Canadian cannabis beverage group calls for changes to proposed regulations
Ten companies have come together with the mission to 'provide Canadians with safe cannabis-infused beverages’.
The Canadian government is expected to issue a final set of regulations for the edibles industry in late summer. But the CBPA wants to see draft regulations amended to allow cannabis beverages to be produced in the same facilities as non-cannabis beverages.

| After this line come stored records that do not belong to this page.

Within r2SCAN+U, monoclinic Mg2NiO3 (C2/m) is found to have an elastic constant C44 of 122 GPa, an elastic constant C55 of 122 GPa, an elastic constant C66 of 128 GPa, an elastic constant C15 of 7.7 GPa, an elastic constant C25 of -7.9 GPa and an elastic constant C35 of 0.1 GPa.

trigonal LaScPd2Ge2 (P-3m1) was studied in DFT (r2SCAN), where its elastic constant C11 equals 212 GPa, its elastic constant C12 equals 94.5 GPa, its elastic constant C13 equals 56.2 GPa, its elastic constant C33 equals 154 GPa, its elastic constant C44 equals 44.2 GPa and its elastic constant C14 equals 13.9 GPa.

monoclinic Fe5Si3O12 (Cc) was studied in r2SCAN+U, where its elastic constant C11 equals 265 GPa, its elastic constant C12 equals 113 GPa, its elastic constant C13 equals 112 GPa, its elastic constant C22 equals 251 GPa, its elastic constant C23 equals 128 GPa and its elastic constant C33 equals 250 GPa.

Within r2SCAN+rVV10, monoclinic RbHg3Br7 (C2/m) is found to have an elastic constant C11 of 17.8 GPa, an elastic constant C12 of 10.4 GPa, an elastic constant C13 of 10.8 GPa, an elastic constant C22 of 21.7 GPa, an elastic constant C23 of 8.3 GPa and an elastic constant C33 of 35.6 GPa.

Within DFT (r2SCAN), orthorhombic Ba2Ir3As4 (Fmmm) is found to have an elastic constant C44 of 11.0 GPa, an elastic constant C55 of 23.9 GPa and an elastic constant C66 of 30.4 GPa.

monoclinic vanadium(IV) telluride (C2/m) was studied in r2SCAN+rVV10, where its elastic constant C44 equals 26.6 GPa, its elastic constant C55 equals 15.2 GPa, its elastic constant C66 equals 29.1 GPa, its elastic constant C15 equals -2.4 GPa, its elastic constant C25 equals -5.8 GPa and its elastic constant C35 equals -12.3 GPa.

Within DFT (r2SCAN), tetragonal RuCuZn2 (P4/mmm) is found to have an elastic constant C11 of 272 GPa, an elastic constant C12 of 96.6 GPa, an elastic constant C13 of 152 GPa, an elastic constant C33 of 220 GPa, an elastic constant C44 of 125 GPa and an elastic constant C66 of 64.3 GPa.

Within DFT (r2SCAN), BaRhSbO6 (P312) is found to have an elastic constant C11 of 197 GPa, an elastic constant C12 of 105 GPa, an elastic constant C13 of 52.9 GPa, an elastic constant C33 of 103 GPa, an elastic constant C44 of 32.6 GPa and an elastic constant C15 of 15.6 GPa.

It also wants cannabis beverages to have similar guidelines to alcohol when it comes to branding and marketing.
Billion dollar market
The CBPA is ‘a unified body of manufacturers, industry professionals and advisors who advocate for the safe, reliable and replicable production of legal cannabis beverages’. It will also seek to act as the voice of consumers, lobbying for the right to allow responsible consumption choices within a framework of wide legal access, while ensuring public safety.
Members include Hill Street Beverage Company, Lifford Cannabis Solutions, Province Brands of Canada, Truss Beverages (Molson Coors’ JV), Cannabis Compliance Inc., CanBev (WeedMD and Phivida Holdings JV), Collective Arts Brewing, VinFirst Innovative Packaging, and Lakeside Process Controls.
Terry Donnelly, CEO, Hill Street Beverage Company, says the interest in cannabis drinks already spans a number of beverage sectors.
“The latest projections have infused beverages being a C$1.5-1.8bn (USD $1.1 - $1.3bn) market in Canada alone by 2025, based on market research regarding consumer preferences for non-combustible forms of cannabis," he told this publication.
"65% of cannabis users and those who intend to use cannabis would prefer edible forms of cannabis such as beverages.
“We have seen examples of infused teas and coffees, adult format beverages such as wine, beer and cocktails, kombuchas, infused waters and sparkling waters, juices, and sport recovery beverages.”
Laying down the rules: What will the regulations be?
Health Canada is currently reviewing some 7,000 submissions from a public consultation on the regulation of edible products. A final set of regulations is expected in late summer.
Current proposals suggest a limit of 10mg THC per beverage container; child-resistant and plain packaging; a health warning message; and would prohibit elements that would associate products with alcoholic beverages.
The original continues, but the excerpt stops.